The IMS was created to handle voice, data and video calls. In addition in the IMS, the SIP User Endpoints can negotiate the media parameters and either move up from voice to video or down from video to voice by adding different encoders. This requires that the key parameters of the pipe be changed dynamically to handle different QOS, bandwidth requirements dynamically.
The approach suggested in this post to have a Software Defined IP Multimedia System (SD-IMS) as follows.
In other words the compute instances, network, storage and the frequency need to be managed through software based on the demand.
Software Defined Compute (SDC): The traffic in a Core network can be seasonal, bursty and bandwidth intensive. To be able to handle this changing demands it is necessary that the CSCF instances (P-CSCF, S-CSCF,I-CSCF etc) all scale up or down. This can be done through Software Defined Compute or the process of auto scaling the CSCF instances. The CSCF compute instances will be created or destroyed depending on the traffic traversing the switch.
Software Defined Network (SDN): The IMS envisages the ability to transport voice, data and video besides allowing for media sessions to be negotiated by the SIP user endpoints. Software Defined Networks (SDNs) allow the network resources (routers, switches, hubs) to be virtualized.
SDNs can be made to dynamically route traffic flows based on decisions in real time. The flow of data packets through the network can be controlled in a programmatic manner through the Flow controller using the Openflow protocol. This is very well suited to the IMS architecture. Hence the SDN can allocate flows based on bandwidth, QoS and type of traffic (voice, data or video).
Software Defined Storage (SDS): A key component in the Core Network is the need to be able charge customers. Call Detail Records (CDRs) are generated at various points of the call which are then aggregated and sent to the bill center to generate the customer bill.
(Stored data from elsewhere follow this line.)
{"formula": "cubic Na₃ScO₃", "sg": "Pm3̄m", "xc": "DFT-r2SCAN", "magnetization M [μB/atom]": 0.00}
{"formula": "monoclinic NaCr₂O₅", "sg": "C2/c", "xc": "DFT-r2SCAN", "magnetization M [μB/atom]": 0.38}
{"formula": "GeAsTe", "sg": "P-3m1", "xc": "r²SCAN+D4", "magnetization M [μB/atom]": 0.00}
{"formula": "trigonal EuB₂O₃F₂", "sg": "P321", "xc": "r²SCAN+rVV10", "magnetization M [μB/atom]": 0.88}
{"formula": "MnO", "sg": "Cmc21", "xc": "DFT-HSE06", "magnetization M [μB/atom]": 0.00}
{"formula": "CdI2-type germanium diiodide", "xc": "rev-vdW-DF2", "magnetization M [μB/atom]": 0.00}
{"formula": "orthorhombic Na₃MoO₃N", "sg": "Pmn2₁", "xc": "DFT-PBE", "magnetization M [μB/atom]": 0.00}
{"formula": "Ca3GeN", "sg": "Pm-3m", "xc": "r²SCAN+rVV10", "magnetization M [μB/atom]": 0.11}
{"formula": "rutile-type zirconium dioxide", "xc": "DFT-r2SCAN", "magnetization M [μB/atom]": 0.00}
{"formula": "rhombohedral TlCdVO₄", "sg": "R3", "xc": "DFT-r2SCAN", "magnetization M [μB/atom]": 0.00}
{"formula": "Cs2LiFeF6", "sg": "P-3m1", "xc": "r²SCAN+U", "remark": "the magnetic order is undecided", "magnetization M [μB/atom]": 0.00}
{"formula": "monoclinic As₃PO₂S₃", "sg": "P2₁/m", "xc": "r²SCAN+D4", "magnetization M [μB/atom]": 0.00}
{"formula": "A15 Ti₃Pd", "xc": "DFT-r2SCAN", "remark": "the magnetic order is undecided", "magnetization M [μB/atom]": 0.13}
{"formula": "monoclinic fluorosulfuryl azide", "sg": "Cc", "xc": "r²SCAN+D4", "magnetization M [μB/atom]": 0.00}
{"formula": "monoclinic CsCuFe₂S₄", "sg": "Cm", "xc": "DFT-r2SCAN", "magnetization M [μB/atom]": 0.00}
{"formula": "K2NaCoCl6", "sg": "I4/m", "xc": "r²SCAN+rVV10", "magnetization M [μB/atom]": 0.00}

Software Defined (SDS) abstracts storage resources and enables pooling, replication, and on-demand provisioning of storage resources. The ability to be able to pool storage resources and allocate based on need is extremely important for the large amounts of data that is generated in Core Networks
Software Defined Radio (SDR): This is another aspect that all Core Networks must adhere to. The advent of mobile broadband has resulted in a mobile data explosion portending a possible spectrum crunch. In order to use the available spectrum efficiently and avoid the spectrum exhaustion Software Define Radio (SDR) has been proposed. SDRs allows the radio stations to hop frequencies enabling the radio stations to use a frequency where this less contention (seeWe need to think differently about spectrum allocation … now).In the future LTE-Advanced or LTE with CS fallback will have to be designed with SDRs in place.
A Software Defined IMS makes eminent sense in the light of characteristics of a core network architecture. Besides ‘cloudifying’ the network elements, the ability to programmatically control the CSCFs, network resources, storage and frequency, will be critical for the IMS. This is a novel idea but well worth a thought!